Educating the heart of man means balancing science with sensitivity, history with reflection on its meaning, and mathematics with appreciation of the beauty of the universe.  Technology without the limits of the Tao (the universal Law) becomes "technocracy" -- the rule of those in power over those without.  In reflecting on "Our English Syllabus," Lewis said this:

Human life means to me the life of beings for whom the leisure activities of thought, art, literature, conversation are the end, and the preservation and propagation of life merely the means.  That is why education seems to me so important: it actualizes that potentiality for leisure, if you like for amateurishness, which is man's prerogative.  You have noticed, I hope, that man is the only amateur animal; all the others are professionals....The lion cannot stop hunting, nor the beaver making dams, nor the bee making honey.  When God made the beasts dumb, He saved the world from infinite boredom, for if they could speak, they would all of them, all day, talk nothing but shop.
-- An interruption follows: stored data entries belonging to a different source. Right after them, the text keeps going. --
When Sb2SSe2 [No. 166] is calculated with DFT (LDA), the wavenumber of the lowest-lying optical phonon at the Brillouin zone centre (negative if imaginary) is 57.27 1/cm. We ran DFT (LDA) on the (110) surface of Cu2SiO3 [Cmc21] (4.7 Å film) and found that its IP is 6.18 eV.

DFT results

Calculations on Sn3Ge4Si3 (Cm) with optB88-vdW (remark: doubtful: it includes the strain energy of another functional's geometry) yield a formation enthalpy of 0.10 eV per atom.
With LDA, we obtain for In2Al2NAs3 (Pm) an electronic density of states near the Fermi level (within about 0.2 eV) of 0.083 states/eV per atom.
With MACE-MPA-0 (machine-learned potential), we obtain for Cs2AuInI6 (Pmn21) a formation enthalpy of -0.95 eV per atom.
With optB88-vdW, we obtain for HfSnTe4 (I-4) (+2.4% biaxial strain in the (001) plane, other dimensions held) a hole effective mass (harmonic mean over directions) of 0.572 mₑ.
Calculations on TiVO4 (Cmmm) (+1% uniaxial strain along [001]) with PBEsol yield a V/N of 10.1 A^3/atom.
With RPBE, we obtain for Ni2HgGe (Fm-3m) a formation enthalpy of 0.21 eV per atom.
In the lab, unstrained CuRhO2 (3-layer polytype, R-3m) shows a band gap of 1.9 eV (powder, absorption edge in diffuse reflectance). Calculations on delafossite CuRhO2 (+3% biaxial strain in the (0001) plane, other dimensions held) with PBE yield a calculated bandgap energy of 0.64 eV.
With PBEsol, we obtain for YGaP2 (P3m1) (remark: doubtful) an average ε∞ of 10.75.
With PET-OMat-S+D3(BJ) (machine-learned potential), we obtain for Cd4PTe2Br (Pmm2) (+2.4% uniaxial strain along [100]) a V/N of 32.4 A^3/atom.
With PBEsol, we obtain for Sr2Hf2O5Te (I422) (at 2 GPa) a calculated bandgap energy of 1.66 eV.
Experiment gives unstrained MnSi (P213) a band gap of 0 eV (a metal, no gap). With revTPSS, we obtain for B20 MnSi (P213) (+0.5% biaxial strain in the (001) plane) a calculated bandgap energy of 0.00 eV.
With vdW-DF-cx, we obtain for AuGaSeTe (R3m) (remark: doubtful: it includes the strain energy of another functional's geometry) a formation enthalpy of -0.12 eV per atom.
Calculations on B2NP (R3m) with PET-OMAD-S (machine-learned potential) yield a V/N of 8.7 A^3/atom.
Calculations on CsPbI3 (I4/mcm) (+3.6% uniaxial strain along [100]) with rSCAN yield an electron band mass of 0.19 mₑ.
Calculations on MnFe2PdNi8 (Pmmm) with MACE-MPA-0 (machine-learned potential) yield a V/N of 11.7 A^3/atom.
With GFN1-xTB (tight binding), we obtain for Mo2S3Se (P2/m) (remark: doubtful: it relaxed to a cell whose proportions differ from the given one's by over 8%) an energy relative to the ordered Pmm2 structure of 4.536 meV atom⁻¹.
With PBEsol, we obtain for SrTaNO2 (I4/mcm) (on the lattice of SrBiNO2) a mean nearest-neighbor separation of 2.249 angstrom and a mean bond length between the Ta site and its 6 nearest neighbours of 2.105 angstrom.
Calculations on WMoSSe3 (P3m1) (+2% uniaxial strain along [11-20]) with B3LYP yield a calculated bandgap energy of 1.50 eV.
With SevenNet-0 (machine-learned potential), we obtain for ZrTiO4 (C2) a V/N of 26.6 A^3/atom.
With r²SCAN, we obtain for RbKNb2O6 (P4/mmm) (+1.6% uniaxial strain along [001], other dimensions held) a strain energy Es of 4.036 meV atom⁻¹ and a stress along the uniaxial loading direction (positive for tension) of 6.049 GPa.
Calculations on ScInGa2N4 (R3m) with PBE yield a calculated direct band gap of 1.576 eV.
With PBE, we obtain for W3RuN4 (P3m1) a density of 12.48 g/cm^3, a mean nearest-neighbor separation of 2.007 angstrom, a unit cell dimension a of 2.919 angstrom, a c lattice constant of 12.77 angstrom and a mean bond length between the Ru site and its 4 nearest neighbours of 1.996 angstrom.
Calculations on Ga3AlPAs3 (Cm) with PET-OMAD-S (machine-learned potential) yield a V/N of 22.1 A^3/atom.
Calculations on Ba4TlCdSn2 (R-3m) (on the lattice of Ba4HgCdSn2) with PBE yield an electronic density of states near the Fermi level (within about 0.2 eV) of 0.728 states/eV per atom.
With PBEsol, we obtain for Ba3GeS4 (Pm-3m) a hole effective mass (harmonic mean over directions) of 0.542 mₑ, a shear modulus (VRH average) of 25.76 GPa, a Hill Young's modulus EH of 65.81 GPa, an elastic tensor component C11 of 114.2 GPa and an elastic tensor component C12 of 16.89 GPa.
With LDA, we obtain for VSnS4 (P3m1) a highest spin moment of any atom of 1.016 μ_B.
With PET-OMat-S (machine-learned potential), we obtain for Ba2TiPbO6 (P4/mmm) (at 8 GPa) a V/N of 14.0 A^3/atom.
With GW (G0W0 from PBE), we obtain for CaCdZn2O4 (Amm2) (-1.5% biaxial strain in the (010) plane) a calculated direct band gap of 1.812 eV.
Experiment gives unstrained ZrO2 (monoclinic, P21/c) a highest zone-centre phonon of 757 cm⁻¹ (highest Raman-active mode, Raman spectroscopy). Calculations on ferroelectric orthorhombic ZrO2 (+0.5% biaxial strain in the (001) plane) with PET-OMAD-S (machine-learned potential) (remark: without LO-TO splitting) yield a maximum zone-center phonon frequency (no LO-TO splitting) of 692 cm⁻¹.
Measurements on MoO3 (Pnma) find a formation enthalpy of -754.3 kJ/mol. Calculations on ε-MoO3 with LDA yield a formation enthalpy of -2.08 eV per atom.
Calculations on Mg3Zn2O5 (R-3m) with B3LYP+D3(BJ)-ATM yield a calculated direct band gap of 4.392 eV.
Calculations on GeSi2 (Cm) (+1.5% biaxial strain in the (001) plane, other dimensions held) with HSE06@PBE yield a calculated direct band gap of 1.166 eV.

Simulation summary

formula & space group & theory & result \\
\hline
CaAu2Sn2 & C2/m & PET-MAD-S 1.6 (machine-learned potential) & bulk modulus 69 GPa \\
Zn2VSe4 & I-4 & WC & net magnetic moment 0.14 μB per atom \\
Experiment gives Mn2AlB2 (Cmmm) a band gap of 0 eV (metallic, no gap). We ran SCAN on Mn2AlB2 MAB phase in Cmmm and found that its calculated band gap E_g is 0.0 eV. When Sr2HgGa2O6 in R-3m, No. 166 is calculated with HSE06@PBE, the calculated band gap E_g is 2.1 eV. In experiments on unstrained CdO (Fm-3m), the optical gap is 2.5 eV (direct). When zinc-blende cadmium oxide (-1.5% biaxial strain in the (001) plane) is calculated with PBEsol0, the calculated band gap E_g is 1.6 eV. Experimentally, Ba0.5Sr0.5TiO3 (alloy, Pm-3m) has an optical gap of 3.96 eV (film). When BST50 (BaSrTi2O6) in P4/mmm, No. 123 is calculated with PBE+U, the calculated band gap E_g is 2.3 eV. We ran HSE06@PBE on Ge2STe in Cm, No. 8 (-3% uniaxial strain along [010]) and found that its calculated band gap E_g is 0.4 eV. We ran HSE06@PBE on SnHfO4 in P-42_1m, No. 113 (-1.5% uniaxial strain along [110]) and found that its calculated band gap E_g is 4.5 eV. We ran DFT-PBE on ZrTiInN in P-6m2, No. 187 (-2.25% biaxial strain in the (0001) plane) and found that its calculated band gap E_g is 0.0 eV. We ran PBE0+D3(BJ)-ATM on Ga2ScAlO6 in P1, No. 1 (+0.5% biaxial strain in the (100) plane) and found that its calculated band gap E_g is 5.6 eV. As measured, LaScO3 (Pnma) at ambient pressure has a band gap of 6.0 eV (onset of optical conductivity). When lanthanum scandate (LaScO3) in R-3c, No. 167 (at 6 GPa) is calculated with GW (G0W0 from PBE), the calculated band gap E_g is 6.1 eV. We ran RPBE on Sb2Si2O7 in Fd-3m and found that its calculated band gap E_g is 2.1 eV. We ran HSEsol on Cu2WS2Se2 in Fmm2, No. 42 (at 2 GPa) and found that its calculated band gap E_g is 1.6 eV. We ran DFT-PBE on Na5AuSb2 in R-3m, No. 166 and found that its calculated band gap E_g is 0.3 eV. When ZrTi2NbSi8 in Pm, No. 6 is calculated with DFT-r2SCAN, the calculated band gap E_g is 0.0 eV. We ran DFT-PBE on ScVGaAs in Pmn21 and found that its calculated band gap E_g is 0.0 eV. Experiment gives unstrained InGaP2 (phase not stated) a band gap of 1.8 eV. We ran GW (G0W0 from PBE) on CuAu-ordered InGaP2 (+2% biaxial strain in the (001) plane) and found that its calculated band gap E_g is 1.2 eV. We ran BLYP on WCoAl in P3_112, No. 151 and found that its calculated band gap E_g is 0.0 eV.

We have already cut recess from many of our schools, along with art, music, and religion.  We are well on our way to developing men without chests---the abolition of man.

1 comment:

  1. I believe that we, first, have to realize our full potential as animals, able to feed, protect, and clothe ourselves and our young, before we take the time for the pursuits of the leisure class. We must also stop pretending that all people are meant to practice the liberal arts. Fairness would dictate that we honor the cook, babysitter, and janitor with rates of homage in the form of pay that would allow them to rise to some time of leisure. Then, maybe they would also embrace the arts, physical fitness, music, and philosophy (religion).